Our Early Bird tickets are now on sale and the first round of speakers has been revealed. In this series we chat to these authors, artists and activists to get to know them a little better before they join us in October. This week we speak to Tara June Winch. Author of the story collection After the Carnage and the novels Swallow the Air, and The Yield, she explores ideas of Indigenous culture and language, belonging to landscape, and colonialism.
When and why did you start writing?
I began writing toward the end of high school and when I dropped out. I wrote letters, postcards and little sentences I guess. I thought they were poems, but I’m no poet. I was trying to convey why I couldn’t stay at home, why I was hitchhiking around Australia alone at 17. Looking back I was trying to find the words or the greater metaphor in the distance and the landscape to explain those huge feelings I had.
In retrospect those feelings are normal and many teenagers have them during the great duality of that age: hope/hopelessness, belonging/alienation, naivety/awareness. I felt very alone in the emotions though, and writing took the burden off my mind and body having to carry them around, even momentarily.
What’s the most extraordinary place your writing has taken you to?
It’s given me a purpose, wherever I go. It’s taken me to an understanding and a forgiveness of my flawed self and my confusion in the world. I don’t think we ever really grow up and out of the confusion, we just gain more acceptance of it.
What’s your favorite part of the writing process, and least favorite?
I could give these feelings names and colors, I know them so well. The best part is when you are sure of the piece as a whole, when you cannot type fast enough, when the sentences become lyrics. And the worst is the doubt, especially after it’s printed and bound, and you are hoping you’ve been understood.
What issues and ideas are you hoping to explore during UWRF19?
I’m looking forward to listening. I feel like I’m just emerging from that cave of the novel writing process, and I’m interested to hear about the state of the world, what is moving us, what demands our attention and ink.
Who do you hope will be in the audience?
Open and hopeful readers.
What’s your advice for aspiring writers?
I’ve always said read and write it out, but there’s an element that I think is overlooked – embracing the ability to reckon with yourself, to accept what is holding us back from telling the stories we can imagine.

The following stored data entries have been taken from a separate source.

Estimates from a network trained on simulations for possibly hypothetical materials

We ran ML-DFT-r2SCAN on Ba3MgSi3PdO10 [P-1] (at 300 K) and found that its phonon thermal conductivity of the isotopically pure crystal is 2.62 W/(m·K).
When SrAl2Si4O12 [Cccm] is calculated with ML-DFT-r2SCAN, the mean κ_lat at room temperature with no phonon–isotope scattering (r2SCAN phonon BTE) is 4.3 W/(m·K).
We ran ML-DFT-r2SCAN on C12H14N4 [P-1] and found that its mean κ_lat at room temperature with no phonon–isotope scattering (r2SCAN phonon BTE) is 2.11 W/(m·K).
When K4Zn2SnSi [Amm2] is calculated with ML-DFT-r2SCAN, the mean κ_lat at room temperature with no phonon–isotope scattering (r2SCAN phonon BTE) is 0.93 W/(m·K).
We ran ML-DFT-r2SCAN on Mg2ThO4 [C2/m] and found that its mean κ_lat at room temperature with no phonon–isotope scattering (r2SCAN phonon BTE) is 9.9 W/(m·K).
When bismuth ferrite (BiFeO3) [Cc] (at 300 K) is calculated with ML-r2SCAN+U, the phonon thermal conductivity of the isotopically pure crystal is 2.15 W/(m·K).
We ran ML-DFT-r2SCAN on strontium orthogermanate (Sr2GeO4) [Pna21] (at 300 K) and found that its phonon thermal conductivity of the isotopically pure crystal is 1.42 W/(m·K).
We ran ML-DFT-r2SCAN on ErYSeO6 [I-43m] (at 300 K) and found that its phonon thermal conductivity of the isotopically pure crystal is 6.1 W/(m·K).
We ran ML-DFT-r2SCAN on MgGeSe2 [P-4m2] and found that its mean κ_lat at room temperature with no phonon–isotope scattering (r2SCAN phonon BTE) is 6.1 W/(m·K).
When CaZnGaSi5As2 [P-3m1] (temperature: 300) is calculated with ML-DFT-r2SCAN, the mean κ_lat at room temperature with no phonon–isotope scattering (r2SCAN phonon BTE) is 12.9 W/(m·K).
We ran ML-DFT-r2SCAN on TmCuS2 [R-3m] (temperature: 300) and found that its mean κ_lat at room temperature with no phonon–isotope scattering (r2SCAN phonon BTE) is 7.2 W/(m·K).
We ran ML-DFT-r2SCAN on Rb4KF5 [I4/m] (at 300 K) and found that its phonon thermal conductivity of the isotopically pure crystal is 1.75 W/(m·K).
We ran ML-DFT-r2SCAN on Ba2Lu2Hf2Ge2O13 [C2/c] (at 300 K) and found that its phonon thermal conductivity of the isotopically pure crystal is 2.79 W/(m·K).
When CaY6Si8O26 [C2/m] is calculated with ML-DFT-r2SCAN, the mean κ_lat at room temperature with no phonon–isotope scattering (r2SCAN phonon BTE) is 3.6 W/(m·K).
We ran ML-DFT-r2SCAN on Ba2Zn2SiO10 [P-1] (temperature: 300) and found that its mean κ_lat at room temperature with no phonon–isotope scattering (r2SCAN phonon BTE) is 1.85 W/(m·K).
We ran ML-DFT-r2SCAN on Li4Sc2Se5 [Cmmm] and found that its mean κ_lat at room temperature with no phonon–isotope scattering (r2SCAN phonon BTE) is 2.93 W/(m·K).
When lithium disilicate (Li2Si2O5) [Ccc2] is calculated with ML-r2SCAN+rVV10, the mean κ_lat at room temperature with no phonon–isotope scattering (r2SCAN phonon BTE) is 9.6 W/(m·K).
We ran ML-DFT-r2SCAN on Li3BaCaPN4 [P21] and found that its mean κ_lat at room temperature with no phonon–isotope scattering (r2SCAN phonon BTE) is 3.00 W/(m·K).
When cadmium metaphosphate (CdP2O6) [C2/c] is calculated with ML-DFT-r2SCAN, the mean κ_lat at room temperature with no phonon–isotope scattering (r2SCAN phonon BTE) is 1.96 W/(m·K).
When ScFe5Mo2Au2O18 [C2/c] (at 300 K) is calculated with ML-r2SCAN+U, the phonon thermal conductivity of the isotopically pure crystal is 3.5 W/(m·K).
We ran ML-DFT-r2SCAN on HoSbTe3 [R-3m] (temperature: 300) and found that its mean κ_lat at room temperature with no phonon–isotope scattering (r2SCAN phonon BTE) is 1.96 W/(m·K).
When Li2MgCrRe2Ga6P12 [P31m] is calculated with ML-DFT-r2SCAN, the mean κ_lat at room temperature with no phonon–isotope scattering (r2SCAN phonon BTE) is 7.6 W/(m·K).
We ran ML-r2SCAN+rVV10 on Cs3Re2S4 [Pnma] (at 300 K) and found that its phonon thermal conductivity of the isotopically pure crystal is 0.49 W/(m·K).
We ran ML-r2SCAN+U on SrEu2F6 [Pa-3] (at 300 K) and found that its phonon thermal conductivity of the isotopically pure crystal is 2.37 W/(m·K).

If it’s idleness, or being prone to distraction, not being able to portray real enough characters, if we accept those things and make time to be aware of our faultiness our writing will benefit from the insights. Our characters will be four dimensional, we’ll have strategies to work around our weaknesses and when we finally sit at the desk we’ll have the tools to stay there.
For readers unfamiliar with your work, what do you suggest they start with?
Of course I’d love people to read The Yield because it’s the last thing I wanted to say.
What are you working on now? Where to next for your writing?
A psychological thriller novel entitled Hotel Vague, set in the Swiss Alps. It explores the idea of eternal return.